The answer that Carl DeMaio, the GOP candidate for Congress in the 52nd District race, gave was irrelevant. That someone was even asking it shows how successful DeMaio has been at pitching himself as someone you wouldn’t think would represent the Republican Party.
The truth is DeMaio has GOP bona fides going back two decades – more than half his life. He’s run with Republicans at the highest levels of government, pitched San Diego as a national model for big GOP reforms and led a successful push to make the local GOP more hardline. His party ties have never been in question.

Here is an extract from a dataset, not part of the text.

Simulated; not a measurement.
{"formula": "Co5PdTe12", "space_group": "C2/m", "property": "Bader charges", "method": {"name": "r²SCAN+rVV10, with Bader's analysis of the density", "program": "our DFT code", "known_error": "In our tests on over 100 crystals, our DFT code's and VASP's mean charges of an element differed by 0.01 e in the median, and by about 0.3 e at most, in perchlorates, where our DFT code's match a calculation with all the electrons."}, "notes": ["Sites are numbered by element in the order of the structure's list, and are given only where an element's atoms differ by 0.05 e or more.", "A Bader charge is not an oxidation state: in a salt it's usually smaller, and in an alloy it also counts how the atoms share the space.", "Our own script averages the atoms' charges, and gives any maximum of the density on a bond between two like atoms of a non-metal or metalloid to those atoms.", "Electrons between the atoms, as in an electride, count as an atom's unless the density has a maximum there.", "The values leave out spin–orbit coupling."], "values": {"mean_charges_e": {"Co": 0.1, "Pd": -0.22, "Te": -0.02}, "charges_of_unlike_sites_e": {"Te1": 0.02, "Te2": -0.07, "Te3": 0.02, "Te4": -0.06}, "mean_basin_volumes_Å3": {"Co": 12.0, "Pd": 17.7, "Te": 28.7}}, "structure": {"cell": {"a": 6.515, "b": 11.288, "c": 11.682, "beta": 100.83}, "sites": [["Co", "2a", 0, 0, 0], ["Co", "4g", 0, 0.3321, 0], ["Co", "4h", 0, 0.1667, 0.5], ["Pd", "2d", 0, 0.5, 0.5], ["Te", "4i", 0.1089, 0, 0.3796], ["Te", "4i", 0.2945, 0, 0.8854], ["Te", "8j", 0.1346, 0.3248, 0.3796], ["Te", "8j", 0.2055, 0.1667, 0.1155]], "relaxed_in": "r²SCAN+rVV10", "starting_structure": "a calculated one from the Alexandria database"}, "ground_state": {"method": "r²SCAN+rVV10", "program": "our DFT code", "energy_above_hull_meV_per_atom": 32, "magnetic_order": "none"}, "run_times": {"this_property": ["Our DFT code, r²SCAN+rVV10 single point with Bader charges (18 atoms, 252 k-points): 1.7 min on 16 vCPUs (AMD EPYC)."]}}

While still in college in the mid-1990s, DeMaio had a job with a nonprofit tasked with teaching the new Republican majority in Congress how to flex its muscles. He worked with then-House Speaker Newt Gingrich, then-Republican Majority Leader Dick Armey and Virginia Thomas, the wife of Supreme Court Justice Clarence Thomas and then one of Armey’s top aides. President George W. Bush’s administration later appointed him to a panel on government contracting.
In San Diego, DeMaio wanted to turn the city into the “Wisconsin of the West,” referring to Wisconsin’s GOP Gov. Scott Walker’s major 2011 fight with state unions over collective bargaining. During the city’s 2012 mayoral campaign, DeMaio won the local GOP endorsement over two other prominent Republicans by arguing that he was the most uncompromising candidate on core Republican principles. The party spent thousands in donations on his campaign.
DeMaio didn’t make noise about problems with the GOP until he lost that election, immediately pivoting to the idea that the Republican brand was broken and he could help fix it. In this congressional race, DeMaio has gotten national media to believe this is his identity in a short time.
DeMaio is a master marketer of himself, and this also has been true since he was in college. This means he’s really good at getting people to believe his pitches, but also makes it hard to understand who he really is:
It’s never been clear, either in Washington or San Diego, if DeMaio is working on behalf of himself or the ideas he’s promoting. He has crossed the boundaries between partisan and nonpartisan, business and politics, and innovator and imitator so often that it’s difficult to understand what’s motivating him on any issue.
Sure, DeMaio’s positions on abortion, marriage equality and climate change put him outside the norm compared with the national GOP. But DeMaio has always been inside the party’s tent.